Industrial Citizenship and Migration from the Western Balkans: Migration from Albania and Kosovo towards Greece, Germany and Switzerland

 

Project Coordinator: Erka Caro
Contact: erka.e.caro@jyu.fi

Principal Investigatoor for Kosovo : Mimoza Dushi

 Research Fellow: Armela Xhaho

 

Involved Institutions:
1. University of New York Tirana
2. University of Pristina

Duration: September 2014 – August 2016

 

Short Description of the Project :

The project investigates the experience of Industrial Citizenship (IC) of labour migrants coming from the Western Balkans (WB) to the European Union (EU). IC implies both labour rights and participation of workers in the economic decision-making system via democratic institutions. It is thus embedded in the (power) relationship between workers and employers, based on the creation of structural political power through class-driven collectivism, and using this power to advance workers’ interests. The project relies primarily on accounts by the migrants themselves, trying to grasp their motives, strategies and the ways in which they benefit from migration. The majority of Albanian migrants reside in Greece, Germany and Switzerland, while the Albanians from Kosovo live mainly in Germany and Switzerland, rendering such case selection feasible. The project looks also at the returned migrants, especially in the case of return migration from Greece as a relevant trend in the last years.
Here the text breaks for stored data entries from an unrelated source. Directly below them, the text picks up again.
Relaxed point defects in SrO2 (I4/mmm)

Each is one defect in a periodic cell, named by the atoms that it adds and removes. Nearby atoms may have rearranged, and its site needn't be the most stable one. Unless it was free, the lattice is the bulk crystal's, which may come from another functional.

N in place of one O atom (NO31Sr16, charge -1), loosely relaxed in r2SCAN:
48
Lattice="0 -7.0757 -6.6738 -7.0757 0 -6.6738 7.0757 0 -6.6738" pbc="T T T"
N 0.217 -6.858 -17.253
O -3.604 -7.065 -15.98
O -0.034 -3.662 -15.96
O -1.739 -5.386 -14.118
O 1.824 -5.316 -14.137
Sr -0.06 -3.506 -13.397
Sr 3.503 -3.571 -13.349
O 5.24 -5.258 -12.681
O 1.819 -1.813 -12.684
O -5.373 -5.362 -12.65
O 1.698 -5.316 -12.647
O -1.883 -5.229 -12.633
O -0.616 -0.614 -11.362
O 0.023 -7.051 -10.831
O -0.08 -3.642 -10.804
O 3.515 -3.591 -10.796
O -3.52 -3.527 -10.809
Sr -1.786 -5.353 -10.09
Sr 5.308 -5.421 -10.121
Sr 1.754 -5.32 -10.083
Sr 1.655 -1.764 -10.126
Sr -5.248 -5.247 -10.039
Sr -1.861 -1.863 -9.809
Sr 5.231 -1.842 -9.824
O -3.581 -3.567 -9.307
O 0.005 -3.602 -9.306
O 3.46 -3.579 -9.307
O 3.417 -0.023 -9.29
O -0.132 -0.134 -9.186
O -1.771 -5.314 -7.502
O 1.79 -5.306 -7.471
O -5.321 -1.798 -7.505
O -1.864 -1.854 -7.4
O 1.681 -1.76 -7.444
O 5.252 -1.825 -7.235
Sr 3.52 -3.551 -6.817
Sr 3.575 -0.058 -6.717
Sr 0 -0.005 -6.718
Sr -0.02 -3.561 -6.648
Sr -3.556 -0.015 -6.643
O 1.847 -1.862 -5.957
O -1.721 -1.732 -5.917
O -0.055 -3.423 -4.089
O -3.422 -0.071 -4.093
O 3.433 -0.085 -4.13
Sr 1.723 -1.783 -3.419
O -0.054 -0.057 -2.671
Sr -0.022 -0.025 -0.223

N in place of one O atom (NO31Sr16, charge +1), loosely relaxed in r2SCAN:
48
Lattice="0 -7.0757 -6.6738 -7.0757 0 -6.6738 7.0757 0 -6.6738" pbc="T T T"
N 0.132 -6.954 -17.365
O 3.533 -7.05 -15.951
O 0.027 -3.54 -15.952
O -1.774 -5.407 -14.167
O 1.716 -5.363 -14.12
Sr -0.04 -3.511 -13.413
Sr 3.506 -3.57 -13.328
O -5.373 -5.371 -12.66
O 5.341 -5.416 -12.655
O -1.795 -5.288 -12.68
O 1.659 -1.734 -12.653
O 1.768 -5.303 -12.628
O -0.616 -0.599 -11.373
O 3.498 -3.579 -10.776
O -3.528 -3.53 -10.801
O -0.096 -3.376 -10.79
Sr -1.796 -5.356 -10.127
Sr 1.724 -5.352 -10.099
Sr -5.23 -5.234 -9.996
Sr 5.152 -5.242 -10.017
Sr 1.839 -1.919 -10.017
Sr 5.276 -1.802 -9.825
Sr -1.933 -1.932 -9.72
O -0.03 -0.023 -9.39
O -0.041 -3.694 -9.323
O -3.6 -3.592 -9.3
O 3.489 -3.588 -9.283
O -3.693 -0.038 -9.321
O 1.808 -5.271 -7.481
O -1.823 -5.215 -7.467
O -5.215 -1.824 -7.465
O 1.667 -1.778 -7.495
O -1.752 -1.75 -7.379
O 5.266 -1.809 -7.232
Sr 3.532 -3.544 -6.729
Sr 3.563 -0.039 -6.737
Sr -0.016 -3.578 -6.647
Sr -3.58 -0.016 -6.643
Sr -0.009 -0.01 -6.635
O 1.787 -1.794 -6.007
O -1.822 -1.824 -5.893
O -0.01 -0.009 -4.178
O -0.081 -3.647 -4.087
O -3.631 -0.084 -4.087
O 3.686 -0.098 -4.117
Sr 1.718 -1.794 -3.454
O -0.033 -0.033 -2.704
Sr -0.005 -0.007 -0.337

N in place of one O atom (NO31Sr16, charge +3), loosely relaxed in r2SCAN:
48
Lattice="0 -7.0757 -6.6738 -7.0757 0 -6.6738 7.0757 0 -6.6738" pbc="T T T"
N 0.001 -7.059 -17.46
O -0.001 -7.066 -16.2
O -3.546 -7.073 -15.953
O 3.547 -7.069 -15.951
O -0.005 -3.502 -15.952
O -1.723 -5.34 -14.115
O 1.716 -5.341 -14.116
Sr -3.535 -7.063 -13.352
Sr 3.533 -7.06 -13.354
Sr 0 -3.53 -13.351
Sr -0.001 -7.062 -13.253
O -5.326 -5.309 -12.61
O -1.789 -5.279 -12.638
O 1.784 -5.28 -12.635
O 5.324 -5.311 -12.594
O -1.756 -1.741 -12.608
O 1.747 -1.737 -12.595
O -3.603 -7.054 -10.752
O -0.003 -7.068 -10.753
O 3.595 -7.052 -10.754
O -3.537 -3.528 -10.762
O 0.004 -3.48 -10.754
O 3.541 -3.522 -10.751
Sr -1.773 -5.292 -10.027
Sr 1.759 -5.301 -10.029
Sr -5.207 -5.195 -9.996
Sr 5.198 -5.186 -9.989
Sr -1.87 -1.859 -10.008
Sr 1.872 -1.862 -9.995
O 0.001 -7.06 -9.282
O -3.538 -3.523 -9.263
O -0.007 -3.527 -9.279
O 3.53 -3.531 -9.258
O -1.772 -5.292 -7.389
O 1.768 -5.295 -7.409
O -5.303 -1.757 -7.389
O 5.307 -1.758 -7.408
O -1.719 -1.707 -7.44
O 1.723 -1.71 -7.439
Sr -0.002 -7.064 -6.787
Sr -3.54 -3.526 -6.691
Sr -0.002 -3.523 -6.68
Sr 3.536 -3.525 -6.674
O -1.786 -1.771 -5.959
O 1.782 -1.774 -5.962
O 0.001 -3.599 -4.077
Sr 1.772 -1.761 -3.356
Sr -1.766 -1.747 -3.356

N in place of one O atom (NO31Sr16, atomic moments summing to 0.7 μB), loosely relaxed in r2SCAN:
48
Lattice="0 -7.0757 -6.6738 -7.0757 0 -6.6738 7.0757 0 -6.6738" pbc="T T T"
N 0.164 -6.901 -17.289
O -3.609 -7.052 -15.976
O -0.022 -3.67 -15.953
O -1.748 -5.385 -14.139
O 1.794 -5.33 -14.135
Sr -0.04 -3.508 -13.392
Sr 3.516 -3.56 -13.332
O -1.841 -5.26 -12.651
O 5.286 -5.326 -12.665
O 1.763 -1.774 -12.67
O -5.384 -5.376 -12.636
O 1.73 -5.301 -12.642
O -0.582 -0.614 -11.367
O 0.014 -7.057 -10.835
O -0.104 -3.564 -10.797
O 3.504 -3.577 -10.779
O -3.517 -3.534 -10.804
Sr -1.782 -5.352 -10.1
Sr 1.733 -5.335 -10.091
Sr 5.222 -5.304 -10.062
Sr 1.767 -1.851 -10.071
Sr -5.238 -5.228 -10.017
Sr -1.888 -1.89 -9.772
Sr 5.266 -1.81 -9.808
O -3.595 -3.568 -9.303
O 0.014 -3.602 -9.301
O 3.483 -3.584 -9.288
O -0.09 -0.087 -9.273
O 3.409 -0.002 -9.282
O -1.785 -5.261 -7.49
O 1.808 -5.289 -7.456
O -5.274 -1.808 -7.495
O 1.678 -1.773 -7.466
O -1.809 -1.797 -7.382
O 5.263 -1.809 -7.222
Sr 3.53 -3.54 -6.755
Sr -0.004 -0.007 -6.692
Sr 3.57 -0.041 -6.714
Sr -0.009 -3.562 -6.644
Sr -3.558 -0.012 -6.644
O 1.821 -1.814 -5.977
O -1.763 -1.781 -5.891
O -0.051 -3.454 -4.084
O -3.457 -0.071 -4.087
O 3.528 -0.107 -4.123
Sr 1.726 -1.777 -3.43
O -0.035 -0.035 -2.679
Sr -0.013 -0.015 -0.275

The underlying questions of the research are as follows: How do migrant workers define and understand the IC? How can labour lead to the achievement of the IC?

 Main Objectives:

Bearing in mind the Western Balkans` aspiration to become part of the EU, the project aims to investigate the process of IC rights actualization from bottom-up i.e. rights actualization through a process of interpretation by migrants from the WB to the EU. The project will explore the relationship between citizenship, territoriality and states, by looking both at the protection of rights, as well as identity construction, and perceptions of opportunities for participation and belonging. The particular focus will be to determine to what extent transnational work and mobility (forth and back) is a vehicle for European integration from the bottom-up perspective, and to what extent it results in segmentation, alienation, and differentiation of access to rights and participation.

Expected Outputs:

• An article on how to conduct a biography-based ethnography of migration for a methodological journal such as Qualitative Research or Ethnography. • An article on migrants’ perspectives on IC, showing its effect on countries of origin, within such journals as Work, Employment and Society or Industrial and Labour Relations Review. • An article comparing the outgoing migration and return migration, negotiation of IC practices by the returnees within Journal of Ethnic and Migration Studies or International Migration Review. • An article on the role of gender in migration process, return and IC in a journal such as Gender & Society or Gender, Place & Culture. • A book aimed at a major academic press house such as Cornell, exploring the relationship between migration, citizenship, and territory, focusing on the problem of achieving IC in a post-national environment (this will be incorporated with the data and the team member of IC-1 project and it is a long term plan, few years after this project will have finished). • An official project website to publish project publications, activities, field work, field histories, photos, workshops, policy recommendations, targeting academic and policy related audience.